Indian telcos Reliance Communications and Aircel, which have been in merger talks since last December, have reportedly decided to pool their mobile assets into a joint venture that they will own 50-50.
Indian telcos Reliance Communications (NSE:RCOM) and Aircel, which have been in merger talks since last December, have reportedly decided to pool their mobile assets into a joint venture that they will own 50-50.
The new company will consist of RCom’s wireless business and smaller, mobile-only player Aircel, the Economic Times cited people familiar saying.
RCom, controlled by billionaire Anil Ambani (pictured), and Aircel, owned by Malaysia’s Maxis Communications (MYX:6012) and its local partner Sindya Securities and Investments, will each transfer Rs140bn (US$2.05bn) of debt into the new entity, instead of the initially planned Rs100bn (US$1.5bn), the report stated.
The deal is expected to close by 30 September.
The joint venture, which will be rebranded, could be listed about a year after closing, depending on market conditions, one person was cited saying.
RCom, the country’s fourth largest mobile operator, will then focus on data centres, direct-to-home television, fibre and enterprise and subsea cable operations, the person added.
Ambani will remain RCom’s biggest shareholder with a 55% stake, while Sistema Shyam Teleservices(SSTL), with which the telco is also merging, will have a 10% stake. The remaining stock will be in free float.

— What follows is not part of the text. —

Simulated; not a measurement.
{"formula": "NpSe2S", "space_group": "P2_1/m", "property": "effective masses", "method": {"name": "r²SCAN+rVV10 without spin–orbit coupling or phonons, as the bare bands' conductivity masses, averaged over each edge's carriers at 300 K", "program": "The DFT code and BoltzTraP2 26.3.1", "known_error": "We have no test on magnets or on bands as narrow as its electrons', whose masses depend strongly on the functional, and whose real carriers often hop as small polarons."}, "notes": ["The layers lie in the ab plane.", "A carrier's mass is the harmonic mean over directions.", "The distance to the next band is the least at one k-point, among the states within 0.1 eV of the edge.", "The moments are held in their order, which a real crystal may have lost at 300 K. Another order, even of nearly the same energy, can halve or double a heavy mass.", "Values are capped at 50 mₑ. A heavier mass is only rough, and the interpolation's noise can make it far too light.", "In reality an actinide's 5f bands are much changed by spin–orbit coupling and by correlation, which are left out, so the figures for any edge that is made of them are only a rough guide.", "The remaining notes are on the crystal's structure and ground state.", "A partly filled 5f shell has several states in r²SCAN, and a calculation can end in one that is up to 0.1 eV per atom above the lowest, with another gap and another ranking of the magnetic orders.", "The ground state's moments on neptunium are the spins alone, without the orbital moments that spin–orbit coupling brings. The real moments on neptunium, and their order, may be quite different, or they may vanish.", "r²SCAN puts the filled 5f levels of neptunium too high and the empty ones too low, so the real gap may be much wider than r²SCAN's.", "With spin–orbit coupling a gap in r²SCAN+rVV10 is usually too narrow, so it needn't be nearer the real one than the gap without.", "r²SCAN+rVV10 can choose the wrong magnetic order, or give one to a crystal that really has none."], "caution": "Some of these results are doubtful; see the notes after them.", "structure": {"cell": {"a": 5.441, "b": 4.057, "c": 9.344, "beta": 97.33}, "sites": [["Np", "2e", 0.2186, 0.25, 0.3551], ["Se", "2e", 0.0467, 0.25, 0.8239], ["Se", "2e", 0.6222, 0.25, 0.8396], ["S", "2e", 0.7359, 0.25, 0.4446]], "relaxed_in": "r²SCAN+rVV10", "starting_structure": "a guess, made by putting other elements into another crystal's structure, and relaxing or resizing it with learned potentials"}, "values": {"electron_mass_mₑ": 8.8, "electron_masses_by_direction_mₑ": {"along b": 4.9, "along a": 7.3, "normal to the ab plane": "over 50"}, "electron_mass_within_layers_mₑ": 5.9, "electron_density_of_states_mass_mₑ": 10, "effective_density_of_conduction_states_at_300_K_per_cm3": 8.2e+20, "distance_to_the_next_conduction_band_of_its_spin_eV": 0.0, "hole_mass_mₑ": 0.38, "hole_masses_by_direction_mₑ": {"along b": 0.24, "along a": 0.28, "normal to the ab plane": "over 50"}, "hole_mass_within_layers_mₑ": 0.26, "hole_density_of_states_mass_mₑ": 0.64, "effective_density_of_valence_states_at_300_K_per_cm3": 1.3e+19, "distance_to_the_next_valence_band_of_its_spin_eV": 0.52}, "ground_state": {"method": "r²SCAN+rVV10", "program": "dft", "energy_above_hull_meV_per_atom": 1, "magnetic_order": "antiferromagnetic", "kind_of_order_is_decided_in_this_method": false}, "notes_on_the_results": {"notes": ["Spin–orbit coupling, which is left out, takes much of r²SCAN+rVV10's gap, so the real masses may be far from these, and even several times lighter.", "Electrons: 4.94 mₑ along b, 7.34 along a and over 2200 normal to the ab plane, with a harmonic mean of 8.84. Within the layers the mass runs from 4.94 mₑ along b to 7.34 along a, with a harmonic mean of 5.90. Their density-of-states mass, with all bands and valleys, is 10.2 mₑ. At the edge's own wavevector, the next band of its spin lies 0.01 eV higher. Among the states within 0.1 eV of the edge, that vertical distance falls to zero.", "Holes: 0.24 mₑ along b, 0.28 along a and 7900 normal to the ab plane, with a harmonic mean of 0.38. Within the layers the mass runs from 0.24 mₑ along b to 0.28 along a, with a harmonic mean of 0.26. Their density-of-states mass, with all bands and valleys, is 0.64 mₑ. At the edge's own wavevector, the next band of its spin lies 0.61 eV lower. Among the states within 0.1 eV of the edge, that vertical distance falls to about 0.52 eV.", "HSE06 puts a band edge in another valley, so the masses may differ from these.", "The gap of these bands, 0.11 eV, is well under HSE06's, 1.33, so a light band's mass is probably too light.", "The magnetic cell is twice as large as the crystal's primitive cell. That folds the bands, so the next band can be the same one, brought from another wavevector.", "The remaining notes are on the crystal's structure and ground state.", "The magnetic order is undecided, since the lowest states are too close to rank with confidence."]}, "run_times": {"this_property": ["r²SCAN+rVV10 single point with band energies, 7 runs (16 atoms, 224 k-points, spin-polarised): from 2.4 min (bands at 275 k-points) to 6.2 min (bands at 320 k-points) on 16 vCPUs, summing to 32 min.", "BoltzTraP2, band interpolation and Boltzmann transport (16 atoms, 10 bands, 797 irreducible k-points): 25 s on 4 vCPUs (AMD EPYC).", "Together these used 8.6 vCPU-hours."]}}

RCom entered into a 90-day exclusivity period with Aircel’s shareholders on 22 December 2015 to consider a potential merger. Earlier this month, local reports suggested the two companies may have trouble reducing their debt to the required levels before the exclusivity period expired.
Last week, RCom won approval from the Indian competition commission to acquire SSTL, which trades as MTS India, from Russian conglomerate Sistema (LSE:SSA)
To help cut debt, RCom entered into a non-binding agreement to sell its tower assets and related infrastructure to US firms TPG and Tillman Global Holdings (TGH) last December.
The telco, which had a debt pile of US$5.97bn at the end of December 2015, has said that TPG and Tillman will also look at buying its nationwide fibre optic assets in a separate transaction. Aircel’s debt reportedly totalled Rs200bn (US$2.92bn) at the end of last year.